MADRID (Reuters) - German carmaker Volkswagen (VOWG_p.DE), grappling with a scandal over rigged emissions tests, has guaranteed a 4.2-billion euro ($4.8 billion) investment in Spain, Industry Minister Jose Manuel Soria said on Friday.
“Yesterday I had a meeting in Germany with the chairman and he guaranteed the investments planned for Spain would be maintained,” Soria told La COPE national radio.
VW, which has admitted to cheating in U.S. diesel emission tests, pledged the multi-billion euro investment over five years for the SEAT brand factory in Martorell outside Barcelona — Spain’s biggest car plant — and the VW brand factory in Navarra.
VW is an important employer in Spain, representing around 22,000 jobs. Spanish assembly plants are winning new models and creating jobs in a country with one of the highest unemployment rates amongst developed countries.

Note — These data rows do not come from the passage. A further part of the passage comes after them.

O -6.714 -0.991 -6.838
O -6.89 5.684 -6.769
O -3.81 1.672 -6.706
O -10.398 1.649 -6.61
O -4.734 4.269 -6.056
O -4.572 -2.399 -6.031
O -8.317 -3.362 -5.894
O -8.518 3.269 -5.824
O -2.597 -0.754 -5.363
O -9.211 -0.732 -5.357
O -6.118 -4.714 -5.125
O -6.327 1.933 -5.077
Si -3.976 -1.417 -4.859
Si -10.573 -1.415 -4.833
Si -7.361 -3.793 -4.598
O -11.588 -0.24 -4.481
O -4.981 -0.231 -4.526
Y -4.127 1.88 -4.486
Si -7.567 2.842 -4.528
Y -7.266 -0.267 -4.396
Y -10.744 1.847 -4.405
Y -0.648 -0.248 -4.346
O -6.964 -2.474 -3.765
O -1.884 1.751 -3.776
O -8.482 1.751 -3.699
O -7.172 4.164 -3.69
O -3.795 -2.522 -3.612
O -4.032 4.079 -3.639
O -2.382 -0.651 -2.559
O -9.072 -0.732 -2.49
O -6.565 -0.013 -2.308
O -4.319 1.621 -2.294
Si -3.149 -1.985 -2.168
O -10.898 1.652 -2.215
O -6.722 6.75 -2.227
Si -9.94 -2.05 -2.092
O -8.909 -3.146 -1.5
Si -5.524 0.919 -1.543
Y -7.027 -2.079 -1.397
Si -12.176 1.145 -1.383
O -9.038 3.573 -1.434
Y -7.002 4.658 -1.351
Y -2.137 1.26 -1.322
O -4.559 -1.591 -1.217
Y -8.801 1.234 -1.248
O -11.195 -1.843 -1.118
O -6.436 -4.293 -1.017
O -6.45 1.942 -0.698
O -4.581 -0.229 -0.569
O -8.203 -0.57 -0.051
O -1.439 -0.51 -0.07

Ca in place of one Y atom (CaO56Si16Y15, atomic moments summing to 0.9 μB), relaxed in r2SCAN:
88
Lattice="-6.3989 -6.6304 -0.0028 -6.8168 6.6374 0.0143 0.2058 0.9297 -11.9933" pbc="T T T"
O -11.498 1.502 -11.934
O -4.911 1.519 -11.948
O -6.402 -1.342 -11.031
O -6.514 5.297 -11.017
O -8.465 2.846 -10.9
O -1.885 2.772 -10.857
Y -10.798 -0.322 -10.718
Ca -4.152 -0.319 -10.725
Y -6.012 -3.591 -10.627
Si -7.442 -0.151 -10.603
Si -0.764 -0.153 -10.602
Y -6.118 3.009 -10.61
O -3.978 -2.65 -10.475
O -4.166 4.075 -10.492
Si -9.706 2.975 -9.866
Si -3.142 2.991 -9.871
O -6.208 -5.744 -9.776
O -6.573 0.93 -9.763
O -8.701 -0.671 -9.743
O -1.993 -0.684 -9.735
O -10.428 1.58 -9.457
O -4.014 1.701 -9.417
O -5.831 -3.234 -8.269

Unemployment will be a major theme in general elections on Dec. 20 where the ruling centre-right People’s Party is fighting for re-election in a closely-run contest with the opposition Socialists and newcomer parties.
Spain has no domestically-owned car makers — Volkswagen bought SEAT from the state in 1986 — but the overall industry accounts for almost 10 percent of economic output and employs around 9 percent of the workforce.
VW said on Tuesday it would need to make massive cost savings to overcome the consequences of the emissions scandal.
Billions of euros have been wiped off the German group’s value following the revelation that it used software to change its diesel engines’ performance under U.S test conditions.